A trademark is not necessary to adopt a motto.  I guess Fox wants the trademark so Rush Limbaugh and Michael Savage can't start calling themselves "Fair and Balanced" as well.  Which makes just about as much sense.  Fox isn't fair and balanced.  And all their labeling of themselves won't change that.  The question is; Who believes that they are?
Apparently we do.  Or we might.  A petition was filed with the Federal Trade commission claiming that Fox News' use of the slogan "Fair and Balanced" constitutes deceptive advertising.  Deception in advertising is a big deal.  Unwary consumers have been afforded protection from unscrupulous merchants making wild claims about their products.  Commercial advertisers have to be truthful for good reason.  For instance, you can not market your new SUV as "More energy efficient than WALKING!" without some proof of the factual nature of the claim.  You can't just make stuff up.  (Put that Super Sugar Doughnut & Cookie cereal into a new box which says "Carb Free!"**)

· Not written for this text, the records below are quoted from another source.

Simulation summary

formula & space group & method & result & experiment \\
\hline
Y3BiO6 & R-3 & r2SCAN shifted to the HSE06 gap + SOC & refractive index at 589 nm (across c) 2.17; refractive index at 589 nm (along c) 2.16 & - \\
NH$_4$PO$_2$N$_2$H$_4$ & P2$_1$/c & r2SCAN+rVV10 shifted to the HSE06 gap & refractive index at 589 nm (at 6° from c) 1.55; refractive index at 589 nm (along b) 1.56; refractive index at 589 nm (nearly perpendicular to the bc plane) 1.58 & - \\
Ni$_5$GeO$_{10}$B$_2$ & Pmc2$_1$ & r2SCAN+U shifted to the HSE06 gap & refractive index at 589 nm (along a) 2.00; refractive index at 589 nm (along b) 2.08; refractive index at 589 nm (along c) 2.03 & - \\
CmPO$_4$ & P2$_1$/c & r2SCAN shifted to the HSE06 gap & refractive index at 589 nm (along b) 1.79; refractive index at 589 nm (perpendicular to the ab plane) 1.80; refractive index at 589 nm (along a) 1.83 & - \\
C15H16N2O2 & P-1 & r2SCAN+rVV10 shifted to the HSE06 gap & refractive index at 589 nm (at 48° from b) 1.66; refractive index at 589 nm (at 24° from c) 1.71; refractive index at 589 nm (at 22° from a) 1.93 & - \\
CdAgRbTe$_2$ & I$\bar{4}$m2 & r2SCAN+rVV10 shifted to the HSE06 gap & refractive index at 589 nm (across c) 2.88; refractive index at 589 nm (along c) 3.06 & - \\
ErPbCsCl$_6$ & P312 & r2SCAN+rVV10 shifted to the HSE06 gap & refractive index at 589 nm (across c) 1.76; refractive index at 589 nm (along c) 1.72 & - \\
Ca$_2$SrSe$_3$ & Immm & r2SCAN+rVV10 shifted to the HSE06 gap & refractive index at 589 nm (along a) 2.33; refractive index at 589 nm (along b) 2.32; refractive index at 589 nm (along c) 2.33 & - \\
C$_6$H$_5$O$_3$N & P2$_1$/m & r2SCAN+rVV10 shifted to the HSE06 gap & refractive index at 589 nm (along b) 1.49; refractive index at 589 nm (along c) 1.97; refractive index at 589 nm (perpendicular to the bc plane) 2.09 & - \\
SrGeO$_3$ (strontium germanate) & P$\bar{1}$ & r2SCAN shifted to the HSE06 gap & refractive index at 589 nm (along a) 1.73; refractive index at 589 nm (perpendicular to the ac plane) 1.73; refractive index at 589 nm (along c) 1.74 & - \\
AlNdBa$_2$O$_5$ & P2$_1$ & r2SCAN shifted to the HSE06 gap & refractive index at 589 nm (at 48° from a) 1.90; refractive index at 589 nm (along b) 1.91; refractive index at 589 nm (at 20° from c) 1.95 & - \\
C$_7$H$_7$N$_5$S & C2/c & r2SCAN+rVV10 shifted to the HSE06 gap & refractive index at 589 nm (at 30° from a) 1.60; refractive index at 589 nm (along b) 2.03; refractive index at 589 nm (at 24° from c) 2.25 & - \\
CrF$_3$ (chromium(III) fluoride) & P4/mbm & r2SCAN+U shifted to the HSE06 gap & refractive index at 589 nm (across c) 1.55; refractive index at 589 nm (along c) 1.54 & CrF3 (R-3c): refractive index 1.568 (at 589 nm, in the basal plane), refractive index 1.582 (at 589 nm, along c) \\
FeSnB$_2$O$_6$ & P$\bar{1}$ & r2SCAN+U shifted to the HSE06 gap & refractive index at 589 nm (perpendicular to the ab plane) 1.80; refractive index at 589 nm (at 28° from b) 1.89; refractive index at 589 nm (along a) 1.90 & - \\
SnTiNa$_2$Cl$_8$ & P2/m & r2SCAN+rVV10 shifted to the HSE06 gap & refractive index at 589 nm (along b) 0.33; refractive index at 589 nm (at 38° from a) 1.99; refractive index at 589 nm (at 39° from c) 2.12 & - \\
Pb$_3$BaO$_4$ & P$\bar{6}$2c & r2SCAN shifted to the HSE06 gap & refractive index at 589 nm (across c) 2.40; refractive index at 589 nm (along c) 2.42 & - \\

First-principles data

At the LDA level, As$_{2}$In$_{3}$P in Imm2 (remark: doubtful) shows a G$_{VRH}$ of 27.46 GPa, a Young's modulus (Voigt–Reuss–Hill average) of 71.94 GPa, a Poisson's ratio (Voigt–Reuss–Hill average) of 0.310, an empirical-model Hv of 4.147 GPa, a polycrystalline longitudinal elastic wave velocity v$_{l}$ of 4.278 km s⁻¹ and a transverse wave speed c$_{T}$ in a polycrystalline solid of 2.246 km s⁻¹. At the PBE+D3 level, HINaRb in P4mm shows an average volume per atom of 33.8 Å³/atom. At the GGA-PBEsol level, As$_{2}$Ga$_{3}$P in P6$_{3}$mc ((10$\bar{1}$0) in-plane biaxial strain of +0.8%) shows an average volume per atom of 22.0 Å³/atom. At the LDA level, ordered Cd$_{0.5}$Zn$_{0.5}$O in P3m1 ((0001) in-plane biaxial strain of +2.25%) shows a lowest q = 0 optical phonon frequency ν$_{opt}$ (minus sign if imaginary) of 55.41 1/cm. At the GGA-PBEsol level, ordered LiTa$_{0.5}$Nb$_{0.5}$O$_{3}$ in R3 (uniaxially strained by -1.6% along [0001]) (remark: doubtful) shows a conduction-band effective mass of 1.34 m_e. At the PET-MAD-S 1.6 (machine-learned potential) level, cesium lithium chromate (CsLiCrO$_{4}$) in F$\bar{4}$3m (remark: without LO-TO splitting) shows a top zone-centre optical mode of 914 1/cm. At the PET-MAD-S 1.6 (machine-learned potential) level, CHfSiW in R3m ((0001) in-plane biaxial strain of +0.8%) shows an average volume per atom of 14.2 Å³/atom. According to GGA-PBE, GeTl$_{3}$ in P6$_{3}$/mmc (remark: doubtful: it relaxed to a cell whose proportions differ from the given one's by over 8%) has an average volume per atom of 29.0 Å³/atom. At the GGA-PBE level, LiInS2 in Pmmm shows a formation energy per atom of -0.59 eV per atom. According to r²SCAN, Li$_{2}$MgPb in Fm$\bar{3}$m (using the Li$_{2}$CdPb cell parameters) has a D(E) averaged from about 0.2 eV below to about 0.2 eV above E$_{F}$ of 0.227 states/eV per atom and an average electron speed at the Fermi level of 8.745 10⁵ m/s. According to HSE, ordered CdS$_{0.5}$Te$_{0.5}$ in R3m has a calculated minimum direct band gap of 0.917 eV. At the PET-OMat-S (machine-learned potential) level, a sheet of MoSe$_{3}$TaTe (under an in-plane biaxial strain of +1%) shows an E$_{strain}$ of 2.050 meV per atom and an average in-plane stress σ$_{2D}$ (+ tensile, − compressive) of 0.958 N/m. At the GGA-PBE level, Ir$_{2}$MgSn in Fm$\bar{3}$m shows a formation energy per atom of -0.32 eV per atom. At the GGA-PBE level, CoMnNi$_{6}$ in Pmm2 (uniaxially strained by +1.5% along [001]) shows a D(E) averaged from about 0.2 eV below to about 0.2 eV above E$_{F}$ of 1.173 states/eV per atom, an electron spin polarization in an energy window around E$_{F}$ of -63.90 %, a largest local spin magnetic moment μ$_{spin}$ of 3.245 Bohr magnetons, an E$_{strain}$ of 1.678 meV per atom and a uniaxial tensile stress (negative in compression) of 3.336 GPa. At the GGA-PBEsol level, Sc3In2N5 in R-3m (-3.6% uniaxial strain along [0001]) shows a reciprocal of the direction-averaged inverse hole effective mass of 0.590 m_e, an E$_{strain}$ of 16.05 meV per atom and a uniaxial tensile stress (negative in compression) of -11.78 GPa. According to GGA-PBE, B2 CuSc has a D(E) averaged from about 0.2 eV below to about 0.2 eV above E$_{F}$ of 0.712 states/eV per atom and an average electron speed at the Fermi level of 4.685 10⁵ m/s.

Generally, this applies to stuff, not ideas or opinions, right?  I predict that the political advocacy groups trying to stop Fox from using its slogan will have a tough time.  After all Fox has no obligation to actually be fair and balanced.  But those groups do have a point.  Too frequently people hear "news" that's been spun and twisted and edited and targeted to suit the agenda of the reporting folks, only to take it as "Fair and Balanced".  That's like letting parents judge the baby beauty contest.  ("After fair and balanced consideration of all the entrants I am left with the obvious conclusion that MY baby is the most beautiful.") 

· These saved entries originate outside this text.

DFT results

| compound | system | functional | remark | result |
|---|---|---|---|---|
| aqueous-phase silicon–nitrogen bond hydrolysis assisted by NH3 in silicon nitride modeled as the Si(OH)3-N(SiH3)2 cluster | extra explicit waters: 3, etchant: 1 M, mechanism: associative, path: alternative to the lowest found | ωB97M-V/SMD//B3LYP-D4 | this method missed its lab check; ωB97M-V's Si-N barriers are far below those from measured etch rates | largest free energy barrier at 25 °C measured from the reactants or any preceding minimum 77.6 kJ/mol |
| decomposition of surface-bound BH2OH to surface-bound BHOH and hydrogen adatom on W(110) | - | harmonic transition-state theory on optB88-vdW//rev-vdW-DF2 | the same calculation in rev-vdW-DF2 missed its lab check on barriers | log₁₀ of the forward rate constant k_f (s⁻¹) at 200 °C 10.7; log₁₀ of the forward rate constant k_f (s⁻¹) at 300 °C 11.3; log₁₀ of the forward rate constant k_f (s⁻¹) at 400 °C 11.7; log10 of the site-normalized backward rate constant in s⁻¹ at unit coverages, 300 °C 8.8; log10 of the reactive sticking probability at 300 °C 0.0 |
| the gas-phase dissociative electron attachment e⁻ + MoOS → MoS + O⁻ | - | ωB97M-V//ωB97X-D3(BJ) | not checked against measurements | minimum energy thermochemically required for the reaction at 0 K 4.70 eV |
| CH3CH2CH2 on the Si-terminated IrSi(011) surface (axes b < a < c) | - | optB88-vdW//rev-vdW-DF2 | the same calculation in rev-vdW-DF2 missed its lab check | E_form using CH4 gas and H2 gas as references 0.88 eV |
Computed values

Calculations on KSi2 (P63/mmc) with r2SCAN yield an atomic volume of 25.4 Å³/atom.
With r2SCAN, we obtain for Rb2Mg3SiAs4 (C222) an atomic volume of 27.2 Å³/atom.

DFT results

Calculations on NaYAsBr [R3m] with r²SCAN+rVV10 (remark: doubtful: it includes the strain energy of another functional's geometry) yield an enthalpy of formation of -1.60 eV/atom.
With DFT-LDA, we obtain for Cd6Te7Zn [No. 8] (remark: doubtful: it includes the strain energy of another functional's geometry) an enthalpy of formation of -0.33 eV/atom.
Calculations on Al2GaInN6Sc2 [No. 5] with DFT (PBE) yield an enthalpy of formation of -0.87 eV/atom.
Calculations on Al4AsP3 [No. 160] with DFT (PBEsol) yield an enthalpy of formation of -0.53 eV/atom.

Take, for instance, Michael Moore.  A lot of people are peeved at him for being biased.  Well, duh.  He has an opinion.  He'd like you to have have the same opinion.  He attempts to persuade you.  Do we know anyone else like this?  We've mentioned two, but there are more.  People (Personalities) selling opinions just like any other product. 

Caveat Emptor, Dittoheads.
Whether or not the FTC has something to say about Fox's motto remains to be seen.  Until then, I plan to formulate my own opinions based on as many facts as I can gather.  If you're a busy person you're welcome to just adopt my opinions as they are clearly the correct (and Now Carb Free!) opinions to have.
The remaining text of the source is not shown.